Net Income Attributable to HEICO
Net income attributable to HEICO increased by 34% to a record $690.4 million, or $4.90 per diluted share, in fiscal 2025, up from $514.1 million, or $3.67 per diluted share, in fiscal 2024, principally reflecting the previously mentioned higher consolidated operating income.
Outlook
Looking ahead to fiscal 2026, we anticipate net sales growth in both the FSG and ETG, driven by organic growth from increased demand for the majority of our products as well as growth through our recent acquisitions. We will continue to pursue selective acquisition opportunities to complement this growth.
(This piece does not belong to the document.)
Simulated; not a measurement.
{"formula": "NaTl2SnBr5", "space_group": "Cmc2_1", "property": "electric field gradients and quadrupole couplings", "method": {"name": "r²SCAN+rVV10", "program": "dft", "known_error": "In our tests on 74 crystals, 83 quadrupole couplings of various elements lay typically 10% from the measured ones, and within 25% four times in five, though small ones can be far off."}, "notes": ["The gradients are for atoms at rest. Vzz is the tensor's principal value of largest size. A coupling is the size of eQVzz/h, for the isotope's tabulated quadrupole moment Q (Stone, IAEA, INDC(NDS)-0833, 2021). A site's number counts its element's sites in the structure's order.", "Spin–orbit coupling is left out, which can move the gradients at and beside Tl and Sn. In our tests it moved some heavy elements' by next to nothing, and Bi's in Bi₂Se₃ by over half.", "We haven't compared a gradient at Tl1 and Tl2 with measurement, so the known error doesn't cover it.", "The remaining notes are on the crystal's structure and ground state.", "Without spin–orbit coupling, the gap in r²SCAN+rVV10 of a halide of Tl or Pb is typically about 10% too narrow."], "caution": "Some of these results are doubtful; see the notes after them.", "values": {"sites": {"Na": {"Vzz_1e21_V_per_m2": 0.27, "asymmetry": 0.69, "isotope": "23Na", "quadrupole_coupling_size_MHz": 0.667, "highest_NQR_line_MHz": 0.36}, "Tl1": {"Vzz_1e21_V_per_m2": -10.8, "asymmetry": 0.21}, "Tl2": {"Vzz_1e21_V_per_m2": 3.89, "asymmetry": 0.04}, "Sn": {"Vzz_1e21_V_per_m2": 5.29, "asymmetry": 0.98}, "Br1": {"Vzz_1e21_V_per_m2": -13.0, "asymmetry": 0.06, "Vzz_axis": "towards a neighbouring Na", "isotope": "79Br", "quadrupole_coupling_size_MHz": 96.8, "highest_NQR_line_MHz": 48.4}, "Br2": {"Vzz_1e21_V_per_m2": -4.97, "asymmetry": 0.05, "Vzz_axis": "at 61° to its shortest bond (to Na)", "isotope": "79Br", "quadrupole_coupling_size_MHz": 37.1, "highest_NQR_line_MHz": 18.6}, "Br3": {"Vzz_1e21_V_per_m2": 15.6, "asymmetry": 0.19, "Vzz_axis": "towards a neighbouring Sn", "isotope": "79Br", "quadrupole_coupling_size_MHz": 117, "highest_NQR_line_MHz": 58.6}, "Br4": {"Vzz_1e21_V_per_m2": 5.18, "asymmetry": 0.45, "Vzz_axis": "along its bonds to Na and Sn", "isotope": "79Br", "quadrupole_coupling_size_MHz": 38.6, "highest_NQR_line_MHz": 20.0}, "Br5": {"Vzz_1e21_V_per_m2": 7.19, "asymmetry": 0.42, "Vzz_axis": "towards a neighbouring Sn", "isotope": "79Br", "quadrupole_coupling_size_MHz": 53.6, "highest_NQR_line_MHz": 27.6}}}, "structure": {"cell": {"a": 4.465, "b": 18.742, "c": 14.048}, "sites": [["Na", "4a", 0, 0.2188, 0], ["Tl", "4a", 0, 0.1114, 0.3397], ["Tl", "4a", 0, 0.1489, 0.72], ["Sn", "4a", 0, 0.467, 0.5696], ["Br", "4a", 0, 0.0671, 0.9484], ["Br", "4a", 0, 0.278, 0.3583], ["Br", "4a", 0, 0.3232, 0.6408], ["Br", "4a", 0, 0.3722, 0.017], ["Br", "4a", 0, 0.4862, 0.2607]], "relaxed_in": "r²SCAN+rVV10", "starting_structure": "a calculated one from the Alexandria database"}, "ground_state": {"method": "r²SCAN+rVV10", "program": "dft", "energy_above_hull_meV_per_atom": 70, "magnetic_order": "none"}, "notes_on_the_results": {"notes": ["By Löwdin's projections, Br1's p orbital along the axis of Vzz holds 1.89 electrons, and the two across it 1.72 each on average; Br3's p orbital along the axis of Vzz holds 1.69 electrons, and the two across it 1.89 each on average; Br5's p orbital along the axis of Vzz holds 1.73 electrons, and the two across it 1.81 each on average. These counts move charge from anions to cations, so they compare only between sites with like neighbours, and to about 0.03 electron. In our tests an imbalance of under 0.2 electron followed the gradient poorly.", "Where the asymmetry is near 1, Vzz's sign and axis say little."]}, "run_times": {"this_property": ["r²SCAN+rVV10 single point with electric field gradients (18 atoms, 80 k-points): 28 s on 16 vCPUs (Intel Xeon).", "r²SCAN+rVV10 single point (18 atoms, 80 k-points): 33 s on 16 vCPUs (Intel Xeon).", "Together these used 16 vCPU-minutes."]}}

Our disciplined financial management remains dedicated to creating long-term shareholder value through a balanced combination of making strategic acquisitions and organic expansion, while maintaining financial resilience and flexibility.
Inflation
We have generally experienced increases in our costs of labor, materials and services consistent with overall rates of inflation. The impact of such increases on net income attributable to HEICO has been generally minimized by efforts to lower costs through manufacturing efficiencies and cost reductions as well as selective price increases.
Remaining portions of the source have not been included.